Are there alternative solutions, and have their pros and cons been analyzed?
2. Define the boundary of “refactor completed”
When a refactor is decided, set clear, quantifiable goals or testable criteria. Without a precise definition, the team cannot know when the work is done. For example, a performance‑optimization effort should specify a target improvement (e.g., 10% latency reduction) and how it will be measured.
Checklist:
Can the refactor’s goal be quantified or tested?
What are the acceptance criteria, and have business owners approved them?
3. Incremental (progressive) refactoring
Apply fast iteration, continuous delivery, and early feedback to the refactor itself. Break the work into small, deployable steps that can be evaluated quickly. If the architecture change is too large to be incremental, consider building a copy of the system, refactoring it, and then migrating data and traffic after thorough testing.
Checklist:
Can the refactor be divided into small iterations with rapid feedback?
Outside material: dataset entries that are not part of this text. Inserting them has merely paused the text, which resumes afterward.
Formula & Symmetry & Case & Theory & Remark & Result & measured \\
\hline
In2Ga2BAs5 & I-4m2 & +1.5% uniaxial strain along [110] & HISS & - & calculated VBM–CBM gap 0.91 eV & - \\
intermetallic NbPt & #123 & in the NbRh lattice & MS2 & - & density of states within about 0.2 eV of the Fermi energy 0.685 states/eV per atom; average Fermi velocity 5.972 10⁵ m/s & - \\
AgLiHgSiTe4 & I-4 & - & PBEsol+D3(BJ) & - & harmonic mean of the directional hole effective masses 0.237 m_0 & - \\
3R-WS2 & R3m & +1% uniaxial strain along [11-20] & HSE06+D3(BJ) & - & calculated Eg^dir 2.271 eV & unstrained WS2 (3R, R3m): smallest direct gap 2.06 eV (77 K, A exciton transition energy, exciton binding not added) \\
ordered In0.2Ga0.8P0.4As0.6 & #160 & - & r²SCANh & - & calculated Eg^dir 1.581 eV & - \\
Rb2TlSbO4 & #44 & - & MACE-MPA-0 (machine-learned potential) & without LO-TO splitting & maximum zone-center phonon frequency (no LO-TO splitting) 706 1/cm & - \\
Zr3Te2Se & #155 & - & r2SCAN & - & average volume per atom 22.9 Å³ per atom & - \\
B2 NiMn & - & - & r²SCAN+rVV10 & - & density of states within about 0.2 eV of the Fermi energy 0.532 states/eV per atom; average Fermi velocity 4.686 10⁵ m/s; electron spin polarization in an energy window around EF -42.29 %; largest on-site spin moment 3.817 μB & - \\
intermetallic Rh5Zn & #123 & +2.4% isotropic strain within the (001) plane & r2SCAN & - & frequency of the lowest Γ-point optical mode (negative values denote imaginary frequencies) 93.06 1/cm & - \\
intermetallic TiCo4Pt & #216 & - & SCAN+rVV10 & doubtful & magnetic moment per atom 1.07 μB/atom & - \\
barium strontium nickel sulfide (BaSr2NiS4) & #15 & - & HSE06 & not the ground state; doubtful & electron effective mass 1.36 m_0 & - \\
AgY2AsTe2 & #119 & in the AgIn2AsTe2 lattice & r²SCAN+SOC & - & calculated VBM–CBM gap 0.57 eV & - \\
Cd2Hg3SSe4 & R3m & - & MACE-MPA-0 (machine-learned potential) & - & frequency of the lowest Γ-point optical mode (negative values denote imaginary frequencies) 18.09 1/cm & - \\
lithium platinum sulfide (Li2PtS2) & #36 & - & r²SCAN+SOC & - & average volume per atom 16.5 Å³ per atom & - \\
RbKAu2SeS & Amm2 & +1% biaxial strain in the (001) plane & PET-MAD-S 1.6 (machine-learned potential) & - & energy relative to the unstrained structure 0.532 meV per atom; average in-plane normal stress (+ tensile, − compressive) 0.274 GPa & - \\
intermetallic Nb5Mo3 & #25 & - & PBEsol & - & electrical resistivity at 300 K 6.4 micro-ohm cm & - \\
intermetallic Ti3Mg2 & #166 & - & PBEsol & - & average volume per atom 18.3 Å³ per atom & - \\
wolframite-type NiMoO4 & - & +2.4% [100] uniaxial strain & PBEsol & not the ground state & average volume per atom 10.3 Å³ per atom & - \\
B3PAsSb & P3m1 & - & PBEsol & - & frequency of the lowest Γ-point optical mode (negative values denote imaginary frequencies) 101.4 1/cm; average ε∞ 10.35; κl,avg (300 K) 189.9 W/m·K; κ_lat ⊥ c at 300 K 232.8 W/m·K; κL,c(300 K) 104.2 W/m·K; directionally averaged lattice thermal conductivity at 300 K without isotope scattering 220.3 W/m·K & - \\
Mg3Zn2Te5 & I-4m2 & - & r2SCAN & - & average volume per atom 31.7 Å³ per atom & - \\
BN & #42 & P = 0.5 GPa & AK13 & - & calculated VBM–CBM gap 4.69 eV & BN (hexagonal, P63/mmc) at ambient pressure: band gap 6.4 eV (approximate) \\
Y2SH4 & #166 & - & LDA & - & harmonic mean of the directional hole effective masses 0.075 m_0; Voigt–Reuss–Hill shear modulus 69.37 GPa; Hill-averaged Young's modulus 168.9 GPa; C11 219.8 GPa; C12 56.66 GPa & - \\
scandium copper tin sulfide (ScCuSnS3) & #36 & - & r²SCAN+rVV10 & - & calculated VBM–CBM gap 1.25 eV & - \\
magnesium cadmium zinc oxide (MgCd2Zn4O7) & #8 & -0.5% isotropic strain within the (001) plane & HSE06 & - & calculated Eg^dir 2.461 eV; energy relative to the unstrained structure 0.413 meV per atom; average in-plane normal stress (+ tensile, − compressive) -1.232 GPa & - \\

Is the progress regularly demonstrated to business stakeholders?
4. Determine the current architecture state
Before starting, the team must understand the existing architecture, its original intent, and the decisions that led to it. Without this baseline, teams risk making changes that conflict with hidden constraints, leading to rework.
Checklist:
Do you know the current design, its rationale, and previous choices?
Can you establish a baseline for measuring improvement?
5. Do not ignore data
Data flows are the core of any business system. Refactoring must consider data requirements, storage, processing, and analysis impacts. Use real data to validate the effectiveness of the new architecture.
Checklist:
Are business data requirements reflected in the refactor design?
Can actual data be used to verify the refactor’s impact?
6. Manage technical debt
Architecture refactoring often aims to repay technical debt, but new debt should not be created in the process. Treat technical debt like credit‑card interest: it accumulates cost if not managed. Cultivate a culture of design quality, encourage regular refactoring, and allocate time for debt repayment and review.
Checklist:
Does the team track technical debt and have a memo system?
Are there regular training and review mechanisms for technical debt?